The thing is, you can not configure this option as you like, it is determined for you in the stupid applications by the country settings. If you get a file from other part of the world, then you're in trouble. Applications will import wrong data, and if you try to find/replace then, .... well, anything is possible.
Just the other day I got the file exported from NeoOffice I think, and the values were separated by the period character, the point, the dot. My God, they should have named the format rsv for Randomly separated values.
And today, I got a file where someone did find/replace on his own and for some reason, on the import side every second row was missing. It took me whole afternoon to realize that by mistake there were extra quotes in one of the columns. As he replaced a part that was before - ,"12.45", he changed it into ;""12,45"; and that double quote pretty much ruined my day. And, like I said, this isn't the first day ruined by csv files. For some reason, I receive them more and more lately. Most of them are not even utf8, so I need to guess the encoding by trial and error and it seems as things are going from bad to worse.
I know there are all kinds of people on this forum, so if anyone here knows the guy who invented csv files, please go near his home and throw a big rock towards the biggest window. I would appreciate that very much. Appologies to everyone else.
Strange, because when I import a .csv file with OpenOffice, I get a nice dialog where I can configure from a range of standard separators or even choose my own.
Excel has always had a way to import "CSV" files that are separated by something other than comma (or semicolon in Europe). It's just that the CSV file format itself doesn't have a way to specify the delimiter from within the file, so you must know it "externally". I can't remember where to find this in pre-2007 versions (Google "excel <version> tab separated values"), but in 2007+, with the ribbon toolbar, you go to the "Data" tab, then "From Text" in the "Get External Data" box. It gives a nice wizard that allows for fields separated by tab, comma, semicolon, space, or any user-specified character, and allows for quoted fields and a few other things.
In theory you are absolutely right. Excel can be used to import a file and then export it again into a "localized" csv format, but Excel enjoys converting long numbers like EAN codes or personal id (like your SSN) into so called scientific notation and when it sees something like 2/4 it must be April 2nd or whatever.
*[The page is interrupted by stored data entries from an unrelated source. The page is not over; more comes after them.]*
Relaxed structures: C4H5BrClN3

Hydrostatic pressure was applied to C4H5BrClN3. The atoms and the lattice relaxed at each pressure.

C4H5BrClN3 (P-1), relaxed in r2SCAN+D3(BJ):
{"group": "P-1", "cell": {"a": 5.834, "b": 7.179, "c": 8.347, "alpha": 91.08, "beta": 102.26, "gamma": 103.96}, "sites": [["Br", "2i", 0.323, 0.0183, 0.2814], ["C", "2i", 0.0183, 0.854, 0.2814], ["C", "2i", 0.0346, 0.2429, 0.5821], ["C", "2i", 0.165, 0.1705, 0.8569], ["C", "2i", 0.4278, 0.3742, 0.7199], ["Cl", "2i", 0.1942, 0.7116, 0.8657], ["H", "2i", 0.101, 0.7702, 0.532], ["H", "2i", 0.1483, 0.1036, 0.9698], ["H", "2i", 0.2138, 0.5, 0.1769], ["H", "2i", 0.3171, 0.4556, 0.3807], ["H", "2i", 0.4717, 0.7093, 0.0418], ["N", "2i", 0.2518, 0.3539, 0.5827], ["N", "2i", 0.3523, 0.5207, 0.2774], ["N", "2i", 0.3828, 0.2838, 0.8557]]}

C4H5BrClN3 (P-1), relaxed in HSE06+D3(BJ):
{"group": "P-1", "cell": {"a": 5.862, "b": 7.254, "c": 8.38, "alpha": 90.14, "beta": 102.81, "gamma": 104.48}, "sites": [["Br", "2i", 0.3176, 0.0146, 0.2819], ["C", "2i", 0.0143, 0.8525, 0.2814], ["C", "2i", 0.0391, 0.2442, 0.5822], ["C", "2i", 0.1696, 0.1719, 0.856], ["C", "2i", 0.4313, 0.3747, 0.7194], ["Cl", "2i", 0.1959, 0.7109, 0.8636], ["H", "2i", 0.0966, 0.7687, 0.5321], ["H", "2i", 0.1536, 0.1047, 0.969], ["H", "2i", 0.2108, 0.4977, 0.1789], ["H", "2i", 0.3173, 0.4555, 0.3826], ["H", "2i", 0.4686, 0.7085, 0.0426], ["N", "2i", 0.255, 0.3541, 0.5827], ["N", "2i", 0.3506, 0.5198, 0.2786], ["N", "2i", 0.3868, 0.2843, 0.8545]]}

C4H5BrClN3 (P-1), at 0.5 GPa, relaxed in r2SCAN+D3(BJ):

So every import into excel takes a lot of time in that import dialog where I need to say for every column if it's a text or number or what.
In the end, I lose a lot of time in application A or application B. Plus I have a bigger problem with Excel in my country. The Mac version hates our diacritics (šđčćž) in text files. Even some Windows version are strange, so each time I import/export from Excel there is a great chance some, if not all of these characters will get lost.
But the big question of my first post was why is csv designed that way? Whay is separator volatile? Why is decimal separator unstable? What about dates? Shouldn't be better if the separator was always comma, decimal point defines numbers and application should take care of localized presentation of the data.
If you just need to convert from one basic delimiter to another, then look at PHP's fgetcsv and fputcsv functions. You could have a working script that takes a few command line arguments, and spits out an RFC 4180 compliant CSV file in a dozen lines or so.
Surely the problems and rants you describe are to do with the way seperate applications are coded either import or export 'their version / understanding ' of a csv file? there is nothing wrong with the notion of a csv file in itself?
Hmmm, maybe I've missed something because it's too early in the morning, but it seems like your problem would be easily alleviated by simply using "Text To Column" which definitely lets you specify a delimiter as well as various options like dealing with consecutive delimiters and qualifying strings so that the delimiting character does not get captured if it falls inside of one. As far as the number as scientific notation or text with a slash in it being read as a date... that's also manageable with excel as you can specify how each column is to be treated when you're splitting them. Even if you don't specify on import, you can also manipulate it after the fact using the TEXT() function (or the VBA equivalent Format()). Until you export into a new plain text format, Excel is simply manipulating the string visually, anyway. So if you had "12E034231" which was to be treated as a text and you end up getting something like "12E-03" in the cell, the actual number still exists in the data, you just have to force the correct format before you export back to a plain text file.
Really, while Excel can make things a pain-in-the-A to deal with, at the end of the day I haven't found anything it's not capable of doing if you know the idiotic way it wants you to do it. Much of my job consists of me having to write parsers for data that has been laid out for human eyes and is not at all meant to be digested by a parser. It's a big breath of fresh air when I actually get something at least somewhat standardized like CSV files are.